As for tips for 'working harder' these may be common/generic but have worked well for me:
-If you can, try not working from home, going to a co-work place or something like that, it helps a loot to focus.
-Lists! doing monthly/weekly lists of stuff to achieve on a whiteboard, one side has the (more 'mandatory') 'job stuff', and the other side the 'personal projects'. Keeping in mind that even if you end up just finishing 3 out of 5 items, it's still good to keep you aware of your progress.

The bit about future plans reminds me of a Plypmton book where he mentions a point in his life where he made some general (and ambituous) plans for his career (just found the intro, p17)
https://books.google.cl/books?id=u5Go1ZEY2cMC&pg=PA17&lpg=#v=onepage&q&f=false
As he points out, stuff didn't work out completely, but it's nice to see how it still pushed him in an overall good direction.

Keep it up! ;)

Oh man I've always wanted to do the "work somewhere else" thing but those co-op places are pretty expensive around here so I never bothered. :p Then at some point someone on twitter pointed out that you can literally just bring a laptop to the library and it's the same thing, which I would really like to try but libraries are still half-closed where I live - you can get books but then you gotta get out. I've tried to do weird thingies to trick my brain into thinking I'm working somewhere else, like working in a space in my apartment specially designated for working, or taking a walk around the block every day before I start as if I'm "walking to work" but none of that has done the trick yet.

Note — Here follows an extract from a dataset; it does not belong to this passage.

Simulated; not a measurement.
{"formula": "C4H12AgNS5", "space_group": "Cc", "property": "infrared spectrum", "method": {"name": "r²SCAN+rVV10, from the harmonic vibrations at Γ and the Born charges, with the response to a field in r²SCAN", "program": "dft", "known_error": "In our tests of r²SCAN on 200 measured infrared and Raman lines of 41 crystals, half of the frequencies were within 1.6% and nine in ten within 7%, soft ones worst, but no intensity was compared with a measurement."}, "notes": ["By symmetry, the optical modes are 67A′ + 68A″, seen in both Raman and infrared spectra.", "Only a few kinds of bond are examined in naming a mode's motion, so it may also stretch others.", "The lines are at their harmonic, transverse frequencies. Stability away from Γ wasn't calculated. Intensities are areas, averaged over directions and for a mole of the formula as it's written. A relative one has the largest as 100. Brackets give the direction of the field that is absorbed. Only the main shares of the kinetic energy are given.", "Harmonic stretches of bonds to H lie several per cent above the real ones.", "The remaining notes are on the crystal's structure and ground state.", "r²SCAN+rVV10 puts Cu's and Ag's filled d levels too high, so such a compound's gap is typically 0.6 to 1.1 eV too narrow, and can close."], "caution": "Some of these results are doubtful; see the notes after them.", "structure": {"cell": {"a": 10.742, "b": 18.007, "c": 7.054, "beta": 124.45}, "sites": [["Ag", "4a", -0.0143, 0.0195, -0.0062], ["C", "4a", 0.0168, 0.3137, 0.0342], ["C", "4a", 0.0463, 0.3159, 0.7156], ["C", "4a", 0.0718, 0.4304, 0.9204], ["C", "4a", 0.2645, 0.3338, 0.1085], ["N", "4a", 0.0997, 0.3487, 0.9444], ["H", "4a", 0.0375, 0.2541, 0.0479], ["H", "4a", 0.06, 0.3373, 0.203], ["H", "4a", 0.0665, 0.2563, 0.738], ["H", "4a", 0.1166, 0.4531, 0.0905], ["H", "4a", 0.1107, 0.3413, 0.6565], ["H", "4a", 0.1319, 0.4542, 0.8517],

I have kept lists though, and that's very helpful! Something that really changed things for me was just deciding what I would do that day every day before breakfast (also, mandating you do stuff "before breakfast" is a really good trick for getting yourself to do something every day) - and as long as I'd made enough things for myself to do that day I would be generally productive throughout the day. BUT if the workload was too light I might procrastinate all day and do nothing, so you gotta pick a good number of things to do. THEN if you can get it all done and still have some daylight left, you can enjoy the rest of the day guilt free! My least favorite thing about working freelance is the looming feeling that "I should be working right now" and accomplishing all the stuff you set out to do that day sorta cures that, which allows you to watch tv sometimes and not feel like shit, which is nice to be able to do.

Hey, Em! It's been a decade. Hope you're well and your album is doing great! I'm on this crazy nostalgia trip before 2023 arrives. Glad you're living life with retrospect. I had a blast listening to your stuff. Funnily enough I also became a musician and matured into becoming a cinematographer.

Hit me up on my instagram if you use any of the social media things. Let's chat and catch up!
instagram.com/nikitavoitov_

Hoooly shit I feel like just two weeks ago I was wondering what became of you. Glad to see you're still doing sick art stuff!